There are two caveats associated with this approach. First possibility is that a timestamp is assigned to a wrong bucket due to calculation inaccuracy - example: number of bi-seconds from start calculated is 7,99999999999999999999999999999999999999. I workarounded this using round in the example above. Other possibility is to use an offset to shift the timestamp in the middle of the interval:

mod(1 + trunc((t_stamp - (trunc(sysdate-30) - 1/(24*60*60))) * (24*60*30) ),15) mod2

I shifted the intervals by one second - this works fine with my synthetic data with timestamps on 0,2,4,.. seconds.

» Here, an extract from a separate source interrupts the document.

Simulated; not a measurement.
{"material": "amorphous As₁₅Se₈₅", "nominal_atomic_percent": {"As": 15.0, "Se": 85.0}, "how_its_cells_were_made": "A learned potential (a NEP) cooled 6 melts of about 100 atoms (starting temperature 1200 K) at 0.7 K/ps, under 0.3 GPa, and another, PET-MAD, annealed them. VASP, in r²SCAN+rVV10 without spin, then relaxed each glass's atoms and volume at 0 K. The melts were cooled under a load, which was chosen to bring six trial glasses near their measured densities. So fast a quench leaves more disorder than a real glass has, and the composition may really crystallise or unmix.", "cell": "Number 4 of 6. One cell's values scatter about the glass's.", "atoms_in_the_cell": {"As": 14, "Se": 83}, "structure": {"method": "A learned potential's quench, last relaxed in r²SCAN+rVV10 by our DFT code.", "cubic_cell_side_angstrom": 14.412, "positions_angstrom": {"As": [[7.52, 4.8, 3.61], [9.42, 6.13, 9.58], [12.51, 5.75, 14.03], [0.96, 7.67, 7.4], [10.71, 13.79, 10.41], [6.07, 8.91, 13.42], [9.29, 3.56, 11.93], [6.71, 12.38, 12.84], [8.75, 10.75, 10.08], [4.07, 0.07, 9.6], [1.43, 5.07, 3.75], [12.0, 6.52, 5.9], [5.24, 5.78, 4.34], [13.73, 0.55, 4.77]], "Se": [[5.15, 9.39, 3.23], [5.69, 11.01, 0.13], [5.08, 11.41, 11.33], [0.42, 9.23, 14.09], [3.8, 8.13, 13.71], [2.9, 6.56, 4.89], [7.23, 3.84, 6.86], [9.84, 7.52, 11.51], [6.85, 7.66, 0.93], [11.0, 6.78, 2.72], [13.83, 2.43, 6.25], [12.36, 12.08, 9.91], [3.15, 2.13, 6.31], [2.66, 14.23, 3.29], [5.27, 5.04, 6.79], [14.13, 1.99, 2.88], [4.96, 2.86, 11.6], [6.53, 0.38, 6.84], [5.44, 12.49, 9.28], [13.28, 11.68, 5.27], [8.99, 8.61, 1.16], [4.48, 11.12, 4.62], [14.08, 7.68, 5.39], [1.66, 3.41, 12.27], [1.32, 0.27, 14.2], [3.47, 14.35, 5.49], [8.59, 12.24, 1.81], [2.29, 10.47, 5.29], [7.76, 0.52, 8.84], [8.6, 4.93, 13.78], [10.65, 0.75, 2.67], [7.68, 4.82, 10.66], [1.31, 12.17, 8.77], [10.72, 9.36, 10.32], [3.13, 3.54, 10.34], [11.46, 0.87, 8.67], [0.78, 11.27, 13.04], [8.06, 7.61, 8.24], [13.88, 3.14, 11.62], [8.74, 10.19, 2.9], [9.75, 3.94, 1.18], [11.53, 0.56, 12.35], [3.62, 7.36, 10.07], [13.74, 8.96, 8.56], [7.01, 2.47, 3.85], [12.18, 8.85, 2.51], [10.84, 13.03, 1.68], [0.51, 5.68, 0.03], [3.9, 6.33, 12.27], [12.49, 9.29, 0.23], [0.51, 5.38, 8.03], [11.27, 0.61, 4.89], [1.32, 10.02, 3.24], [5.01, 1.43, 0.89], [9.46, 2.16, 8.74], [8.8, 5.1, 5.62], [4.64, 5.25, 1.92], [12.24, 5.13, 3.91], [13.74, 0.62, 0.99], [11.58, 10.09, 5.84], [1.23, 1.79, 7.61], [0.91, 6.77, 2.06], [13.68, 13.14, 8.23], [8.69, 11.03, 12.48], [2.13, 12.52, 0.15], [12.59, 5.4, 7.96], [6.36, 7.92, 4.6], [7.01, 9.04, 9.76], [7.92, 11.47, 5.96], [0.18, 8.62, 10.73], [7.97, 1.54, 12.22], [11.92, 3.54, 0.34], [14.0, 11.66, 3.05], [3.04, 3.7, 2.58], [12.88, 5.28, 11.67], [4.56, 13.81, 2.0], [9.55, 0.45, 13.62], [7.2, 1.86, 1.57], [2.45, 9.27, 10.55], [4.51, 0.54, 11.91], [2.07, 13.55, 10.52], [7.75, 13.66, 5.16], [10.01, 11.36, 7.05]]}}, "density": {"method": "The volume that VASP's r²SCAN+rVV10 gave after the learned potential's quench.", "known_error": "It was about 4% under the measured density in 32 chalcogenide glasses and films.", "g_per_cm3": 4.22}, "thermal_conductivity": {"method": "Calculated by the harmonic theory of Allen and Feldman, in r²SCAN+rVV10 without spin, by our plane-wave PAW DFT code. That relaxed the cell's atoms again at its volume, to 0.003 eV/Å, and found its force constants by perturbation theory, at 300 eV and Γ. They were interpolated to 4×4×4 wavevectors, with the long-ranged forces of the Born charges. A mode's diffusivity sums its couplings to the others by the heat flux, and we gave that sum's delta function a Gaussian's standard deviation of 0.36 meV, which is four spacings of the lower half of the modes. The modes have Bose–Einstein statistics, and the structure is frozen at every temperature. Anharmonicity, the long free paths of sound waves, any electrons' heat and a film's interfaces are left out.", "known_error": "It usually reads low, and it failed its check on changes. For about 35 chalcogenide glasses and films at room temperature, it gave a median of about 0.75 of the measured value, and 0.6 to 1.15 for eight in ten. Most bulk selenides read about 0.7, as did Ge₂Sb₂Te₅, the best-measured film, while one laboratory's films and two Te-rich glasses mostly read high. It followed the changes among bulk Ge–Ga–Se glasses, but among like tellurides it did worse than assuming none. Other temperatures are unchecked, and many such glasses soften or crystallise below 600 K.", "at_300_k_w_per_m_k": 0.121, "along_x_y_and_z_at_300_k_w_per_m_k": [0.133, 0.131, 0.0992], "by_temperature_w_per_m_k": {"100 K": 0.111, "150 K": 0.117, "200 K": 0.119, "250 K": 0.12, "300 K": 0.121, "400 K": 0.122, "500 K": 0.122, "600 K": 0.122}}, "dielectric_response": {"method": "Perturbation theory in r²SCAN+rVV10 by our DFT code, on one shifted k-point, with the ions' part from the harmonic modes at Γ. One soft mode can dominate that part in a cell.", "known_error": "These weren't checked against measurements, and defect levels in a quenched cell's gap can inflate them. In 99 chalcogenide cells the electronic constant was a median 6% above that of a method in VASP, and the static one 9%.", "electronic_dielectric_constant": 7.34, "static_dielectric_constant": 8.6, "mean_born_charges_e": {"As": 1.43, "Se": -0.24}}, "run_times": ["r²SCAN+rVV10 relaxation, perturbation theory with a field and Allen–Feldman sums in our DFT code (97 atoms): 1,247 s on 16 vCPUs (AMD EPYC)."]}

The second potential problem is a slow shift of the timestamp caused by the clock inaccuracy - similar to a DBMS_JOB started each full hour with interval 60 minutes; after some time it starts minutes after the full hour. This could be corrected - if systematically occurring - with adjusting the coefficient of the number of intervals per day; e.g. (24*60*30 + 1) for watch running too fast.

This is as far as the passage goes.